#### Task:
Every line in the records below that holds "thickness" must be identified and copied.

--- Information shown Enclosed Below ---

| Compound | Symmetry | Case | Method | Remark | Result | measured |
|---|---|---|---|---|---|---|
| cubic Mo | Im-3m, no. 229 | - | PBE | - | electronic density of states near the Fermi level (within about 0.4 eV) 0.654 states/eV per atom; Drude plasma energy ħω_p averaged over directions 8.552 eV; orientationally averaged ρλ figure of merit 6.055 10⁻¹⁶ Ω m² | plasma energy 5.78 eV (from infrared Drude fit, optical); Mo (Im-3m): product of resistivity and mean free path 6.2 10⁻¹⁶ Ω m² (film, 295 K, by Fuchs' model, Fuchs-Sondheimer fit of resistivity against thickness) |
| β-Si₃N₄ | - | (0001) slab, slab thickness = 4.4 Å | PBE | - | calculated lowest direct band-gap energy E_dir 1.307 eV | bulk Si3N4 (cubic spinel, Fd-3m): band gap 4.8 eV (powder, soft X-ray absorption and emission spectroscopy) |
| cubic CuAu₃Ag₂Sn₂ | Pn-3m, no. 224 | - | PBEsol | doubtful: the cell and its end members may not have kept one structure | ΔH_mix relative to Cu₂AgSn (Fm-3m) and Au₂AgSn (Fm-3m) 27.38 meV atom⁻¹ | - |
| rhombohedral Ge₃Si₃N₈ | R3, no. 146 | neutral Si on the Ge site, 28-atom cell, chemical potentials of the pure elements | PBEsol | - | energy of formation -2.44 eV | - |
| Hf2Sn2Te3SSe4 | - | sheet | RPBE | doubtful | work function 5.64 eV | - |
| zinc-blende CdS | F-43m | - | revPBE | - | volume 26.6 Å³/atom | volume 24.81 Å³/atom (diffraction) |
| monoclinic Mg₄ZnO₅ | C2/m, no. 12 | - | PBEsol | - | lattice parameter along the a axis 9.900 Å; unit-cell parameter b 2.989 Å; unit-cell parameter c 7.312 Å | - |
| trigonal TaW₃Se₄Te₄ | P3m1, no. 156 | - | optB88-vdW | - | electronic density of states near the Fermi level (within about 0.4 eV) 0.221 states/eV per atom | - |
| rhombohedral Cu₃Zn | R-3m, no. 166 | (11-20) slab, slab thickness = 3.8 Å | LDA | - | surface energy per unit area 1.85 J/m2 | - |
| hexagonal MgMn₆SnGe₅ | P-6m2, no. 187 | - | r2SCAN+rVV10 | - | magnetic moment per atom 1.14 μB per atom | - |
| rhombohedral NaYO₂ | R-3m, no. 166 | - | HSE06@PBE | - | calculated lowest direct band-gap energy E_dir 5.875 eV | - |
| tetragonal NaLiBa₂H₆ | I4/mmm, no. 139 | - | SevenNet-l3i5 (machine-learned potential) | - | volume 13.9 Å³/atom | - |
| tetragonal AgInTe₂ | P-4m2, no. 115 | - | r2SCANh | - | calculated bandgap energy 0.75 eV | AgInTe2 (I-42d): band gap 0.99 eV (300 K, indirect, absorption) |
| tetragonal SiO₂ | I4₁/amd, no. 141 | Ag replacing Si, 1 out of 10 | B3LYP | - | calculated largest energy gap near the Fermi level 4.599 eV; calculated electronic gap between occupied and empty levels 2.319 eV; total magnetic moment per cell 1 μB; maximum local spin moment 0.384 μB | SiO2 (P3221): optical gap 8.5 eV (the onset of absorption, not the exciton's peak, at 80 K, by optical absorption, on a single crystal) |
| Zr2N | P42/mnm | O substituting for N, 12.5% O | PBEsol | - | electronic density of states near the Fermi level (within about 0.4 eV) 0.511 states/eV per atom | - |
| rhombohedral Sc₂CSe | R3m, no. 160 | (11-20) slab, slab thickness = 9.5 Å | r2SCAN | - | calculated bandgap energy 1.01 eV | - |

--- End of Enclosed Information shown ---

#### Response for this exercise:
| cubic Mo | Im-3m, no. 229 | - | PBE | - | electronic density of states near the Fermi level (within about 0.4 eV) 0.654 states/eV per atom; Drude plasma energy ħω_p averaged over directions 8.552 eV; orientationally averaged ρλ figure of merit 6.055 10⁻¹⁶ Ω m² | plasma energy 5.78 eV (from infrared Drude fit, optical); Mo (Im-3m): product of resistivity and mean free path 6.2 10⁻¹⁶ Ω m² (film, 295 K, by Fuchs' model, Fuchs-Sondheimer fit of resistivity against thickness) |
| β-Si₃N₄ | - | (0001) slab, slab thickness = 4.4 Å | PBE | - | calculated lowest direct band-gap energy E_dir 1.307 eV | bulk Si3N4 (cubic spinel, Fd-3m): band gap 4.8 eV (powder, soft X-ray absorption and emission spectroscopy) |
| rhombohedral Cu₃Zn | R-3m, no. 166 | (11-20) slab, slab thickness = 3.8 Å | LDA | - | surface energy per unit area 1.85 J/m2 | - |
| rhombohedral Sc₂CSe | R3m, no. 160 | (11-20) slab, slab thickness = 9.5 Å | r2SCAN | - | calculated bandgap energy 1.01 eV | - |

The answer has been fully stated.